### Task description
The reply to the records below should contain exactly the lines from the line with "rVV10+SOC gives a" through the line with "HSE06 gives In₄Bi(010)", and nothing besides.

####

1. a-Te-Si-Sb-Ag (23 at.% Si, 21 at.% Sb and 5 at.% Ag, balance Te): r2SCAN+rVV10 (remark: a learned potential made the glass; this method failed its lab check; its conductivities tend to be low) thermal conductivity at 100 K from Allen-Feldman theory 0.119 W/mK, thermal conductivity at 150 K from Allen-Feldman theory 0.123 W/mK, thermal conductivity at 200 K from Allen-Feldman theory 0.125 W/mK, thermal conductivity at 250 K from Allen-Feldman theory 0.126 W/mK, thermal conductivity at 400 K from Allen-Feldman theory 0.127 W/mK, thermal conductivity at 500 K from Allen-Feldman theory 0.127 W/mK
2. a-C-B-N (35 at.% B and 9 at.% N, balance C, 2.720 g/cc): r2SCAN+rVV10 (remark: a learned potential made the glass; this method failed its lab check; its conductivities tend to be low) thermal conductivity at 600 K from Allen-Feldman theory 2.86 W/mK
HSE06 gives RuCoNiAl(100) (space group I4̄m2, #119) (thickness t = 7.2 Å) (remark: doubtful) a workfunction of 4.46 eV.
MS-B86bl gives VPd₂Zn(110) (space group P4/mmm, #123) (thickness t = 7.7 Å) a workfunction of 4.34 eV.
r²SCAN gives BaGa₂Si₂(100) (space group Cmcm, #63) (thickness t = 4.3 Å) a workfunction of 3.26 eV.
LDA predicts that WPtCu(100) (space group P4/nmm, #129) (thickness t = 4.1 Å) has a workfunction of 4.92 eV.
mBEEF predicts that the (010) surface of MoPt5 (space group Cmmm) (11.8 Å film) has a workfunction of 5.37 eV.
r²SCAN gives SrIrCoSi₂(100) (space group I4̄m2, #119) (thickness t = 4.0 Å) a workfunction of 3.76 eV.
HSE06 gives Ag₄Sn(101) (space group I4/m, #87) (thickness t = 7.1 Å) a workfunction of 4.35 eV.
rVV10+SOC gives a two-dimensional structure of UNI (space group P4/nmm, #129) (1-layer slab) (remark: doubtful) a workfunction of 4.38 eV.
HSE06 predicts that PdAgSn₄(101) (space group P4/mmm, #123) (thickness t = 7.6 Å) has a workfunction of 4.23 eV.
HSE06 gives In₄Bi(010) (space group C2/m, #12) (thickness t = 9.4 Å) a workfunction of 3.92 eV.
r²SCAN gives a (101) surface slab of Ta₃B₂ (~9 Å thick, outermost Ta replaced by Nb) a workfunction of 3.79 eV.
HSE06 gives CsRu₂As₂(101) (space group I4/mmm, #139) (thickness t = 7.7 Å) a workfunction of 3.93 eV.
PBEsol predicts that Ti₄AlSiN₂(112̄0) (space group P6̄m2, #187) (thickness t = 5.9 Å) has a workfunction of 3.50 eV.
PBEsol predicts that a (111) surface slab of Pd₂Ni₆N (approximately 8 Å thick, indexed in the ordered unit cell, with Cu on the outermost Ni sites) has a workfunction of 5.11 eV.
LDA gives a sheet of NbMn2S6 (space group C2/m) (1 layer) a workfunction of 5.75 eV.
HSE06 predicts that ZrRh₃Ge₂(101̄0) (space group P6₃/mmc, #194) (thickness t = 3.7 Å) has a workfunction of 4.55 eV.
r²SCAN predicts that La₃Bi₂Te(100) (space group Immm, #71) (thickness t = 9.2 Å) has a workfunction of 3.14 eV.
PBEsol predicts that Pt₂AuAg₈(100) (space group C2/m, #12) (thickness t = 21.0 Å) has a workfunction of 5.03 eV.
HSE06 predicts that a two-dimensional structure of NbW₂S₄Te₂ (space group Cm, #8) (2L) has a workfunction of 5.58 eV.
BEEF-vdW gives Br substituting for S (next to 1 Hf and 2 Zr) in a sheet of HfZrTaS6 (1 in 18) (remark: doubtful: the cells may differ in a second way, such as a distortion that only some of them made, so their differences needn't come from the stated change) a workfunction of 5.39 eV.
vdW-DF-C09 predicts that Mg₃Ir₂PtIn₃(101̄0) (space group P6̄2m, #189) (thickness t = 13.2 Å) has a workfunction of 3.91 eV.
r²SCAN gives Mn₃Sn₂(101̄1) (space group R3̄m, #166) (thickness t = 8.9 Å) (remark: not the ground state; doubtful) a workfunction of 4.40 eV.
r²SCAN gives V₆W₅Mo(001) (space group Immm, #71) (thickness t = 6.4 Å) a workfunction of 4.91 eV.
PBEsol gives Zr₄AuAg(110) (space group P4/mmm, #123) (thickness t = 9.2 Å) a workfunction of 3.83 eV.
First-principles data

## YPd2Zn4 [#136], (100) slab, 11.0 Å film
r²SCAN results
DOS near EF (about ±0.2 eV): 0.447 states/eV per atom

## La3B2N4 [#71], (100) slab, 5.4 Å film
N12 results
remark: doubtful: the cells may differ in a second way, such as a distortion that only some of them made, so their differences needn't come from the stated change
DOS near EF (about ±0.2 eV): 0.409 states/eV per atom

DFT results

Crystal	Symmetry	Case	Method	Remark	Result	experiment
ordered Ga0.25In0.75As	R3m	(11-20) surface, 10.8-Å-thick slab	DFT-PBE	-	theoretical smallest direct gap 0.636 eV	bulk Ga0.25In0.75As (alloy, F-43m): band gap = 0.57 eV (13 K, photoluminescence)
Mg2SnS3	P-3m1	(10-10) surface, 16.4 Å film	DFT-r2SCAN	-	theoretical smallest direct gap 1.176 eV	-
ordered Li2CdSi0.5Ge0.5O4	Pm	-	DFT-PBEsol	doubtful	hole mass (harmonic mean over directions) 2.040 m_e	-
2H-S2Ta	-	-	PBE+D3(BJ)	-	density of states within about 0.2 eV of the Fermi level 0.745 states/eV per atom	-
1T-HfS2	P-3m1	sheet, 3 layers	r2SCAN+D3(BJ)	-	mean electron effective mass 0.47 m_e	-
Al3As3GaIn2P3	Cm	(0 1 0) surface, 6.1-Å-thick slab	DFT-r2SCAN	-	electron affinity 4.6 eV	-
BaZnO2	P3121	-	PBE0@PBE	-	theoretical band gap 4.6 eV	-
ordered Ge0.25Sn0.75O2	P2/m	neutral Sn vacancy (site 1 of 2), relative to the pure elements, supercell of 48 atoms	DFT-r2SCAN	-	formation energy 13.2 eV	-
With rev-vdW-DF2//r2SCAN+rVV10, we obtain for BuPO3H2 adsorbed on amorphous HfO2 with 6.7 OH per nm² (coverage 0.42 per nm², reacted: split into C4H10PO3 (on Hf) and H (on O), 1 O-H bond opened) (remark: not checked against measurements; one small patch, and a learned potential made the glass; other products may be lower) an adsorption energy with surface reaction, referenced to the gas-phase molecule (exothermic negative) of -2.37 eV.
With r2SCAN+rVV10, we obtain for a tetragonal BaTiO3(001) film (space group P4mm) between two short-circuited SrO-terminated SrRuO3(001) electrodes (17 cation planes thick, ending in TiO2, at -1% biaxial strain, cubic perovskite SrRuO3 strained to fit the film, abrupt single-domain model) (remark: not checked against measurements; a band edge is near the Fermi level in r2SCAN+rVV10, so carriers may spill into the film) a fraction of the bulk out-of-plane polarization retained at the center of the film of 72 %.
With r2SCAN ΔSCF, we obtain for an Al antisite on the N site in aluminium nitride (charge +2, atom: N with 5 Al at 1.92 to 2.08 Å, 2.1 Å from the defect) (remark: such values missed their lab check) a N 1s core-level binding energy shift from the defect-free crystal of 1.86 eV, an initial-state contribution to the N 1s core-level shift relative to the perfect crystal of 2.22 eV and a core-hole screening component of the nitrogen 1s XPS chemical shift vs. the defect-free crystal of -0.36 eV.
With ωB97M-V//ωB97X-D3(BJ), we obtain for the gas-phase dissociation PH2(OiPr)⁺ → PH(OiPr) + H⁺ (remark: not checked against measurements) an E_diss at 0 K of 8.13 eV.
With HSE06 (relaxed in HSE06), we obtain for an interstitial O2 in amorphous InGaZnO_x (In:Ga:Zn = 5:1:6) (at a site beside a void where it rests at charge 0 as a triplet O2 molecule, with O bonded to no metal, and O bonded to In at 2.60 Å, Fermi level at the conduction band minimum, against O2 gas) (remark: a learned potential made the glass; not checked against measurements, and a related check on crystals missed; without dispersion; one site in one model) a charged-state formation energy (q = 0) of 1.28 eV and a charged-state formation energy (q = -1) of 0.59 eV.
Calculations on an O atom (bonded to 2 Ga and 1 Zn; 3.82 Å from the defect) at interstitial H (charge +1; as a hydroxyl; nearest metals Zn at 2.6 Å, In at 2.6 Å, In at 2.7 Å, Ga at 3.3 Å and Ga at 3.6 Å) in a-InGaZnO4 at a low density of 4.75 g/cm³ with HSE06 on r2SCAN geometries (remark: such values missed their lab check; a learned potential made the glass; includes a lasting rearrangement of the glass) yield a ¹⁷O C_Q of 6.03 MHz.
Calculations on CuAuSn in I4/mmm, No. 139 (r2SCAN structure) with DFT-PBEsol yield a ρ₀λ product along a (constant mean free path approximation) of 9.41 ×10⁻¹⁶ Ω m², a ρ₀λ product along c (constant mean free path approximation) of 15.5 ×10⁻¹⁶ Ω m² and a product of bulk resistivity and electron mean free path ρ0λ (constant λ, conductivity averaged over directions) of 10.8 ×10⁻¹⁶ Ω m².
Calculations on the polar Pca2₁ phase of Hf0.5Zr0.5O2 with 6.25 cat.% Lu and compensating vacancies on 1.56% of O sites (stress-free, one quasi-random Hf15Zr15Lu2O63 cell, lowest unconstrained path found for polarization reversal in 32 formula units) with DFT-PBEsol (remark: not checked against measurements) yield an energy barrier for polarization reversal of 39.3 meV per formula unit.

####

### Response below
rVV10+SOC gives a two-dimensional structure of UNI (space group P4/nmm, #129) (1-layer slab) (remark: doubtful) a workfunction of 4.38 eV.
HSE06 predicts that PdAgSn₄(101) (space group P4/mmm, #123) (thickness t = 7.6 Å) has a workfunction of 4.23 eV.
HSE06 gives In₄Bi(010) (space group C2/m, #12) (thickness t = 9.4 Å) a workfunction of 3.92 eV.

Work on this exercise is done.